- What this task involves -
According to the text on Joule's early life and scientific work, in which journal did his first scientific papers on electricity appear?

- Document extract -
▼

The son of Benjamin Joule (
1784–1858), who was a wealthy brewer, Joule was tutored at home until 1834 when he was sent, with his elder brother Benjamin, to study with
John Dalton at the
Manchester Literary and Philosophical Society. The pair only received two years' education in
arithmetic and
geometry before Dalton was forced to retire owing to a
stroke. However, Dalton's influence made a lasting impression as did that of his associates,
chemist William Henry and Manchester engineers
Peter Ewart and
Eaton Hodgkinson. Joule was subsequently tutored by
John Davies. Joule was fascinated by
electricity. He and his brother experimented by giving electric shocks to each other and to the family's servants.
Joule became a manager of the brewery and took an active role until the sale of the business in
1854. Science was a hobby but he soon started to investigate the feasibility of replacing the brewery's
steam engines with the newly-invented
electric motor. In
1838, his first
scientific papers on electricity were contributed to
Annals of Electricity, the
scientific journal founded and operated by Davies's colleague
William Sturgeon. He discovered
Joule's law in 1840 and hoped to impress the
Royal Society but found, not for the last time, that he was perceived as a mere provincial dilettante. When Sturgeon moved to Manchester in
1840, Joule and he became the nucleus of a circle of the city's intellectuals. The pair shared similar sympathies that science and theology could and should be integrated. Joule went on to lecture at Sturgeon's
Royal Victoria Gallery of Practical Science.
He went on to realise that burning a
pound of coal in a steam engine produced five times as much duty as a pound of
zinc consumed in a
Grove cell, an early electric
battery. Joule's common standard of 'economical duty' was the ability to raise one pound, a height of one
foot, the
foot-pound.
Joule was influenced by the thinking of
Franz Aepinus and tried to explain the phenomena of electricity and
magnetism in terms of
atoms surrounded by a "
calorific ether in a state of vibration".
However, Joule's interest diverted from the narrow financial question to that of how much work could be extracted from a given source, leading him to speculate about the convertibility of
energy. In 1843 he published results of experiments showing that the
heating effect he had quantified in 1841 was due to generation of heat in the
conductor and not its transfer from another part of the equipment. This was a direct challenge to the
caloric theory which held that heat could neither be created or destroyed. Caloric theory had dominated thinking in the science of heat since it was introduced by
Antoine Lavoisier in 1783. Lavoisier's prestige and the practical success of
Sadi Carnot's caloric theory of the
heat engine since 1824 ensured that the young Joule, working outside either
academia or the engineering profession, had a difficult road ahead. Supporters of the caloric theory readily pointed to the symmetry of the
Peltier-Seebeck effect to claim that heat and current were convertible, at least approximately, by a
reversible process.

▲

- Information -
▼

Estimates, from a fitted model

compound | ML-estimated energy of formation [eV/atom]
AuBiO$_3$: -0.69
Ho2Se3: -2.10
PtSi$_2$: -0.44
Zn7Ti2: -0.22
As$_{0.98}$P$_{0.02}$: 0.01
Be(AlH$_4$)$_2$ [P-3m1, #164]: -0.03
Cu$_{2.928}$Au$_{0.1728}$B$_{0.0192}$Ge$_{0.88}$: -0.04
FeRh$_2$O$_4$: -1.14
Ta2Fe17: -0.05
Nb$_2$Se$_5$ [C2/c, #15]: -0.80
Fe3Cl7: -1.15
Ag12P4Se13: -0.16
Li3OH: -1.37
NaGa: -0.17
CeMo$_2$O$_6$: -2.63
TiN0.0194C0.9506: -0.97
ScH$_3$: -0.52
Ga$_4$N$_2$O$_9$: -1.45
Si0.98Ti0.02: -0.03
SAl: -1.22
CeGeO4: -2.84
NaCrGaCoO6: -1.84
CuTi$_{1.4}$Ba$_{0.6}$S$_4$ [Fd-3m, #227]: -1.42
GdSi$_6$N$_9$: -1.35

▲

- Output of the task -
Annals of Electricity